### WHAT THE TASK ASKS
Your answer should be each line of the entries that contains the word "spin", copied in full.

### ENTRIES SHOWN
================

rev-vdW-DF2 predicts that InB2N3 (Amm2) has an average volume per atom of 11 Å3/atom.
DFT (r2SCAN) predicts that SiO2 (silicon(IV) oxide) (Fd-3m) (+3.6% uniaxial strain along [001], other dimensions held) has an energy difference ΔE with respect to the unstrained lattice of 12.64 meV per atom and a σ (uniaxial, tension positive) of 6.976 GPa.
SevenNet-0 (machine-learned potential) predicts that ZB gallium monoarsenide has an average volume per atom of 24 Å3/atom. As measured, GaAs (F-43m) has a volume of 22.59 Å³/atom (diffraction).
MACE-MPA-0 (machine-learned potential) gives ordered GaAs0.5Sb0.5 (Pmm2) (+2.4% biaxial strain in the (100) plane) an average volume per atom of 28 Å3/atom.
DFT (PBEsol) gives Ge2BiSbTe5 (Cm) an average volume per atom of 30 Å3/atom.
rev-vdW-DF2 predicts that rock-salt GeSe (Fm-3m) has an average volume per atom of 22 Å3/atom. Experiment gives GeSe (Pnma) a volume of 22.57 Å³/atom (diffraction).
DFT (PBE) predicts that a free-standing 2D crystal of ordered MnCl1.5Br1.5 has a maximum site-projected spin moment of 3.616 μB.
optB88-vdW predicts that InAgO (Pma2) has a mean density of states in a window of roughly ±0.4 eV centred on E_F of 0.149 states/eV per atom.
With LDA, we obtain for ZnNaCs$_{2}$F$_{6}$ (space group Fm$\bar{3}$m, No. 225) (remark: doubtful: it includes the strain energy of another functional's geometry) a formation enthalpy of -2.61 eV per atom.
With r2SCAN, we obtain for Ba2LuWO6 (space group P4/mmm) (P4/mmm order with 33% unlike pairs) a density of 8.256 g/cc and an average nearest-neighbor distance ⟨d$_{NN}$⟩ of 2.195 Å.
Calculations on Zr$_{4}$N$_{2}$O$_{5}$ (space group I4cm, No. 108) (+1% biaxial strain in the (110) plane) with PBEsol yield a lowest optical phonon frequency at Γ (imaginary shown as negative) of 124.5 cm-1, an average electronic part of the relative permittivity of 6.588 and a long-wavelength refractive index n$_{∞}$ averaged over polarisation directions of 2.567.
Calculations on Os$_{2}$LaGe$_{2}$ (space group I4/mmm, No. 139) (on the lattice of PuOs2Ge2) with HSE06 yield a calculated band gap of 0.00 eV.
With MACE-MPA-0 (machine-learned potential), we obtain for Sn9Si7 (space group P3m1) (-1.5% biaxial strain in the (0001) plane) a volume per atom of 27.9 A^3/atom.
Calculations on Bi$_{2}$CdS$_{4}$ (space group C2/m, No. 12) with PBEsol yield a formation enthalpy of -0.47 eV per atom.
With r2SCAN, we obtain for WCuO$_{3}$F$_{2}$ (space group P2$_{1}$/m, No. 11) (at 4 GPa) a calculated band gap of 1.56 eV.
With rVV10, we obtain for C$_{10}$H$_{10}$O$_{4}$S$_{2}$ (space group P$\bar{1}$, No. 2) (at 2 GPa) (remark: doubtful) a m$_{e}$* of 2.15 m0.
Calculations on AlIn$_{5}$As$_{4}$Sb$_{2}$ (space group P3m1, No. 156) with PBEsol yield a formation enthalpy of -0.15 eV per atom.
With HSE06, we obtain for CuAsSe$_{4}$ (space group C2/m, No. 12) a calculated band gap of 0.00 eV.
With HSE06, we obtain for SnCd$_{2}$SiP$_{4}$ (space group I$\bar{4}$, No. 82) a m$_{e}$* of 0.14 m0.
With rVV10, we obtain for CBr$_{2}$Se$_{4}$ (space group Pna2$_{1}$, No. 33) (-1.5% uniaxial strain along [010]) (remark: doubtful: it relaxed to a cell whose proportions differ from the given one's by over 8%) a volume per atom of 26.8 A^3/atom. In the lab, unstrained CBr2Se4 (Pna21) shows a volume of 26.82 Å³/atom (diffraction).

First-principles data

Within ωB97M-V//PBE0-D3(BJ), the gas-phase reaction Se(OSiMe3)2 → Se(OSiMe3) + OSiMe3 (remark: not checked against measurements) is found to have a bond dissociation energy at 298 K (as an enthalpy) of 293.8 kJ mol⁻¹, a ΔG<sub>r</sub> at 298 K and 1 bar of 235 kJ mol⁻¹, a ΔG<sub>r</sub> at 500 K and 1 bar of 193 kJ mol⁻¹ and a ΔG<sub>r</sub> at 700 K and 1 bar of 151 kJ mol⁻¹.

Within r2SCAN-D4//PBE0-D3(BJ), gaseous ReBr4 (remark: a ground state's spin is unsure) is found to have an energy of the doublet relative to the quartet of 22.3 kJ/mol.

================

### REPLY
DFT (PBE) predicts that a free-standing 2D crystal of ordered MnCl1.5Br1.5 has a maximum site-projected spin moment of 3.616 μB.
Within r2SCAN-D4//PBE0-D3(BJ), gaseous ReBr4 (remark: a ground state's spin is unsure) is found to have an energy of the doublet relative to the quartet of 22.3 kJ/mol.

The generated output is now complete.